By writing the stress-energy tensor in this form, which is independent of t, we have assumed static equilibrium outside the event horizon. Inside the horizon, the r coordinate is the timelike one, the spacetime itself is not static, and we do not expect to find static solutions, for the reasons given in example 14.

Conservation of energy is automatically satisfied, since there is no time dependence. Conservation of radial momentum is expressed by

\[\nabla_{\kappa} T^{\kappa}_{r} = 0, \tag{8.1.14}\]

or

\[0 = \nabla_{r} T^{r}_{r} + \nabla_{t} T^{t}_{r} + \nabla_{\theta} T^{\theta}_{r} + \nabla_{\phi} T^{\phi}_{r} \ldotp \tag{8.1.15}\]

It would be tempting to throw away all but the first term, since T is diagonal, and therefore \(T^{t}_{r} = T^{\theta}_{r} = T^{\phi}_{r} = 0\). However, a covariant derivative can be nonzero even when the symbol being differentiated vanishes identically. Writing out these four terms, we have

\[\begin{split} 0 &= \partial_{r} T^{r}_{r} + \Gamma^{r}_{rr} T^{r}_{r} - \Gamma^{r}_{rr} T^{r}_{r} \\ &+ \Gamma^{t}_{tr} T^{r}_{r} - \Gamma^{t}_{tr} T^{t}_{t} \\ &+ \Gamma^{\theta}_{\theta r} T^{r}_{r} \\ &+ \Gamma^{\phi}_{\phi r} T^{r}_{r}, \end{split}\]

where each line corresponds to one covariant derivative. Evaluating this, we have

\[0 = T' + \frac{f'}{f} T - \frac{f'}{f} \mu, \tag{8.1.16}\]

where primes denote differentiation with respect to r. Note that since no terms of the form \(\partial_{r} T^{t}_{t}\) occur, this expression is valid regardless of whether we take µ to be constant or varying. Thus we are free to take \(\rho \propto r^{−2}\), so that \(\mu\) is constant, and this means that our result is equally applicable to a uniform cylindrical rope. This result is checked using computer software in example 6.

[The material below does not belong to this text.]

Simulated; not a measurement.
{"formula": "Y2CuInS4", "space_group": "Cmcm", "property": "Seebeck coefficient against doping and temperature", "of": {"carriers": "holes"}, "method": {"name": "Boltzmann equation at a constant relaxation time, on r²SCAN's bands with spin–orbit coupling", "program": "The DFT code and BoltzTraP2 26.3.1", "known_error": "In our tests on 18 doped crystals with gaps under 1 eV in r²SCAN, it missed 76 measured coefficients by 24 μV/K in the median, and nine in ten by under 100."}, "notes": ["BoltzTraP2 interpolated the bands from 157 k-points that symmetry leaves distinct, and misses further points near the edges by about 1 meV.", "Each mass is that of one parabolic band with as many holes and the same conductivity or Seebeck coefficient. Those are of the holes alone, and count the undoped crystal's own among them.", "The values without an axis are for grains of all orientations side by side.", "While one sign of carrier conducts, the coefficient depends on how the relaxation time changes with energy, and not on its length. The second set of values has scattering in proportion to the density of states, which in doped crystals missed measurements by more, nearly always falling short, and sometimes had the wrong sign.", "Doping only moves the Fermi level in the static crystal's bands, which is crude at 10²¹ per cm³. Phonon drag and polarons are left out, and whether the crystal can be so doped or so heated isn't calculated.", "The remaining notes are on the crystal's structure and ground state.", "r²SCAN puts Cu's and Ag's filled d levels too high, so such a compound's gap is typically 0.6 to 1.1 eV too narrow, and can close."], "caution": "Some of these results are doubtful; see the notes after them.", "structure": {"cell": {"a": 3.938, "b": 13.496, "c": 13.704}, "sites": [["Y", "8f", 0, 0.3655, 0.0621], ["Cu", "4c", 0, 0.8344, 0.25], ["In", "4c", 0, 0.1043, 0.25], ["S", "4a", 0, 0, 0], ["S", "4c", 0, 0.4297, 0.25], ["S", "8f", 0, 0.2631, 0.6112]], "relaxed_in": "r²SCAN", "starting_structure": "a calculated one from the Alexandria database"}, "values": {"net_doping_per_cm3": [1e+18, 1e+19, 1e+20, 1e+21], "seebeck_coefficient_microvolt_per_K": {"300 K": [452, 259, 97, 49], "600 K": [555, 360, 181, 80], "900 K": [275, 426, 246, 108]}, "seebeck_coefficient_with_scattering_by_density_of_states_microvolt_per_K": {"300 K": [390, 200, 45, 16], "600 K": [481, 285, 102, 25], "900 K": [279, 339, 156, 42]}, "seebeck_coefficient_by_axis_microvolt_per_K": {"a": {"300 K": [457, 264, 104, 55], "600 K": [568, 374, 196, 98], "900 K": [154, 444, 269, 133]}, "b": {"300 K": [447, 254, 89, 51], "600 K": [540, 344, 162, 66], "900 K": [382, 404, 220, 76]}, "c": {"300 K": [453, 260, 98, 25], "600 K": [560, 364, 184, 42], "900 K": [541, 423, 235, 69]}}, "conductivity_over_relaxation_time_1e18_per_ohm_m_s": {"300 K": [0.04, 0.4, 3.4, 18], "600 K": [0.032, 0.32, 2.8, 17], "900 K": [0.043, 0.25, 2.3, 17]}, "conductivity_over_relaxation_time_by_axis_1e18_per_ohm_m_s": {"a": {"300 K": [0.05, 0.49, 4.4, 28], "600 K": [0.042, 0.42, 3.9, 29], "900 K": [0.071, 0.36, 3.5, 29]}, "b": {"300 K": [0.055, 0.54, 4.4, 16], "600 K": [0.041, 0.4, 3.4, 16], "900 K": [0.044, 0.29, 2.6, 15]}, "c": {"300 K": [0.017, 0.16, 1.4, 8.7], "600 K": [0.013, 0.13, 1.2, 7.2], "900 K": [0.014, 0.11, 0.98, 6.1]}}, "undoped_seebeck_coefficient_microvolt_per_K": {"600 K": -110, "900 K": -130}, "undoped_seebeck_coefficient_with_scattering_by_density_of_states_microvolt_per_K": {"600 K": 62, "900 K": -53}, "undoped_seebeck_coefficient_by_axis_microvolt_per_K": {"a": {"600 K": -337, "900 K": -276}, "b": {"600 K": 166, "900 K": 62}, "c": {"600 K": 506, "900 K": 439}}, "undoped_conductivity_over_relaxation_time_1e18_per_ohm_m_s": {"600 K": 0.0014, "900 K": 0.038}, "undoped_conductivity_over_relaxation_time_by_axis_1e18_per_ohm_m_s": {"a": {"600 K": 0.0025, "900 K": 0.074}, "b": {"600 K": 0.0013, "900 K": 0.032}, "c": {"600 K": 0.00033, "900 K": 0.0079}}, "undoped_carriers_of_each_sign_per_cm3": {"600 K": 1.9e+16, "900 K": 6.1e+17}, "fermi_level_below_the_valence_band_top_eV": {"300 K": [-0.07, -0.01, 0.09, 0.29], "600 K": [-0.21, -0.09, 0.06, 0.28], "900 K": [-0.35, -0.19, 0.0, 0.26]}, "conductivity_mass_in_electron_masses": {"300 K": [0.7, 0.71, 0.82, 1.6], "600 K": [0.88, 0.89, 1.0, 1.6], "900 K": [1.1, 1.1, 1.2, 1.7]}, "seebeck_mass_in_electron_masses": {"300 K": [0.73, 0.73, 0.74, 1.6], "600 K": [0.81, 0.82, 0.88, 1.4], "900 K": [0.96, 0.97, 1.0, 1.3]}, "highest_power_factor_over_relaxation_time_1e10_W_per_m_K2_s": {"300 K": 4.2, "600 K": 11, "900 K": 20}, "doping_at_that_power_factor_per_cm3": {"300 K": 1e+21, "600 K": 9e+20, "900 K": 7e+20}, "seebeck_coefficient_at_that_power_factor_microvolt_per_K": {"300 K": 49, "600 K": 86, "900 K": 126}, "with_a_coefficient_of_at_least_100_microvolt_per_K": {"highest_power_factor_over_relaxation_time_1e10_W_per_m_K2_s": {"300 K": 3.6, "600 K": 11}, "doping_at_that_power_factor_per_cm3": {"300 K": 4e+19, "600 K": 5e+20}, "seebeck_coefficient_at_that_power_factor_microvolt_per_K": {"300 K": 146, "600 K": 100}}, "gap_of_these_bands_eV": 0.84}, "ground_state": {"method": "r²SCAN", "program": "dft", "energy_above_hull_meV_per_atom": 50, "magnetic_order": "none"}, "notes_on_the_results": {"notes": ["The undoped crystal's own electrons and holes change the coefficient by 10 μV/K or more up to 10¹⁸ per cm³ at 900 K, and the second set's often at heavier doping and lower temperature too. Those values hang on the gap, and on giving electrons and holes the same relaxation time. r²SCAN usually makes a gap too narrow. HSE06 gives these bands a gap of 1.35 eV.", "The bands have a gap of 0.84 eV, against a gap of 0.84 eV without spin–orbit coupling.", "Within 0.3 eV of their top, the valence bands have maxima at Γ (one valley).", "The undoped values hang on the gap, and the coefficient above all on the assumption that electrons and holes have the same relaxation time. At 600 K the two sets disagree even in its sign, so the bands alone don't settle it. At 600 K they hold only for a perfect crystal, since a real one's defects can outnumber so few carriers. At 300 K the gap is too wide for the sums to give them.", "The highest power factor is sought among the dopings of 10¹⁷ to 10²¹ per cm³ that give the coefficient the carriers' own sign, and leave the Fermi level within 0.5 eV of the gap. At 300 K it is still rising at one of those limits. At 300 and 600 K its coefficient is under 100 μV/K in size, so the carriers' own conduction of heat would leave a poor thermoelectric."]}, "run_times": {"this_property": ["r²SCAN+SOC single point with band energies, 3 runs (16 atoms, 80 k-points): from 44 s (bands at 55 k-points) to 1.7 min (bands at 102 k-points) on 16 vCPUs (Intel Xeon), summing to 3.4 min.", "BoltzTraP2, band interpolation and Boltzmann transport (16 atoms, 10 bands, 157 irreducible k-points): 4 s on 4 vCPUs (AMD EPYC).", "BoltzTraP2, band interpolation and search for valleys (16 atoms, 10 bands, 157 irreducible k-points): 3 s on 4 vCPUs (AMD EPYC).", "Together these used 55 vCPU-minutes."]}}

This is a differential equation that tells us how the tensile stress in the rope varies along its length. The coefficient \(\frac{f'}{f} = \frac{m}{r(r −2m)}\) blows up at the event horizon, which is as expected, since we do not expect to be able to lower the rope to or below the horizon.

Let’s check the Newtonian limit, where the gravitational field is g and the potential is \(\Phi\). In this limit, we have f ≈ 1 − \(\Phi\), \(\frac{f'}{f}\) ≈ g (with g > 0), and \(\mu\) >> T, resulting in

\[0 = T' - g \mu \ldotp \tag{8.1.17}\]

which is the expected Newtonian relation.

Returning to the full general-relativistic result, it can be shown that for a loaded rope with no mass of its own, we have a finite result for \(lim_{r \rightarrow \infty}\) T, even when the bucket is brought arbitrarily close to the horizon. (The solution in this case is just T = \(\frac{T_{\infty}}{f}\), where T_{∞} is the tension at r = ∞.) However, this is misleading without the caveat that for \(\mu\) < T, the speed of transverse waves in the rope is greater than c, which is not possible for any known form of matter — it would violate the null energy condition, discussed in the following section.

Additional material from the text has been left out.